Apugo collaborated with Dr. Risha Berry, assistant professor in the Department of Educational Leadership, and Dr. Tomika Ferguson, assistant professor and co-coordinator in the Ed.D. in Leadership program, on the presentation. The trio of educators were encouraged to present together after initially submitting similar, yet independent, proposals to the conference.

Berry said she took a more behind-the-scenes role, encouraging Apugo and Ferguson to be the ones to present during the conference, as Berry’s research is centered on the sociology of education. Her work focuses on structural racism and the role of organizations in the creation of structural barriers to educational attainment and wealth building by race.

Apugo’s and Ferguson’s presentation focused on ways to challenge practice and ideologies routinely used to engage in relationships with black girls in school, bringing to light the statistics around how often and for what reasons black girls are punished over their white peers. The presentation also focused on some of the unknown accomplishments of black girls in schools.

Apugo said it was great bringing together everyone’s different backgrounds, from Dr. Berry’s work in policy, Dr. Ferguson’s work with different grant opportunities regarding issues surrounding black girls, and Apugo’s own experience as a classically trained teacher in K-12.

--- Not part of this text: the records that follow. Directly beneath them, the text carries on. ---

Crystal; Functional; net spin moment [μB per atom]
GaP; B3LYP; 0.00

Calculated properties

compound, space group, case, functional, remark, electron effective mass [mₑ]
Sc2GaAlO6, Cm, -, PBE, -, 0.46
SrPbF4, P4/nmm, fixed BaPbF4 cell, LAK, -, 0.68
ZrSnHf2Si2O12, C2, "ε_[010] = -2%, uniaxial", LDA, -, 0.88
SnZrO3, R3m, -, PBEsol, -, 0.41
Ta2Nb4S15, Cm, -, r2SCAN, -, 0.64
cubic lead hafnium oxide, Pm-3m, -, PBE, -, 0.28
InBN2, R-3m, -, PBEsol, -, 1.09
ScGe2TaO6, Fm-3m, -, PBEsol, -, 0.28
SiSn, F-43m, -, WC, -, 0.13
InGa3Se3S, P3m1, under biaxial strain of +1% in the (0001) plane, rev-vdW-DF2, -, 0.09
YAlBN3, P3m1, -, PBE, -, 0.28
BaCaTi2O6, Fm-3m, +1.5% biaxial (111) strain at constant perpendicular cell length, vdW-DF-cx, doubtful: the result may have an error that comes from the set-up or the analysis, 0.59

“We [ended up with] a variety of perspectives on just what it means to first locate black girls in the school system and figure out what’s going on with them, then to start figuring out some of the ways the system itself is affecting their trajectories as a whole,” said Apugo.

Ferguson said there were many reasons the topic of black girls in schools is important to her, but one reason in particular was the opportunity to approach it from a new direction.

“I’m really intrigued by this work because I feel like a lot of the topics that are discussed are about deficit models around black girls in education. It’s all about push out, it’s all about criminalization. So, I have this anti-deficit, anti-racist approach in thinking about the black girl experience in education. Not just in K-12, but higher education, also,” she said.

The women said the reception they received at the conference was positive and encouraging.

“It gave us an opportunity to have critical conversations in a structured and intentional way with people who care; for people to say, ‘I haven’t thought about it in that way.’ It gave us an opportunity to challenge practice and ideologies, and the way that we engage in relationships with black girls,” said Ferguson.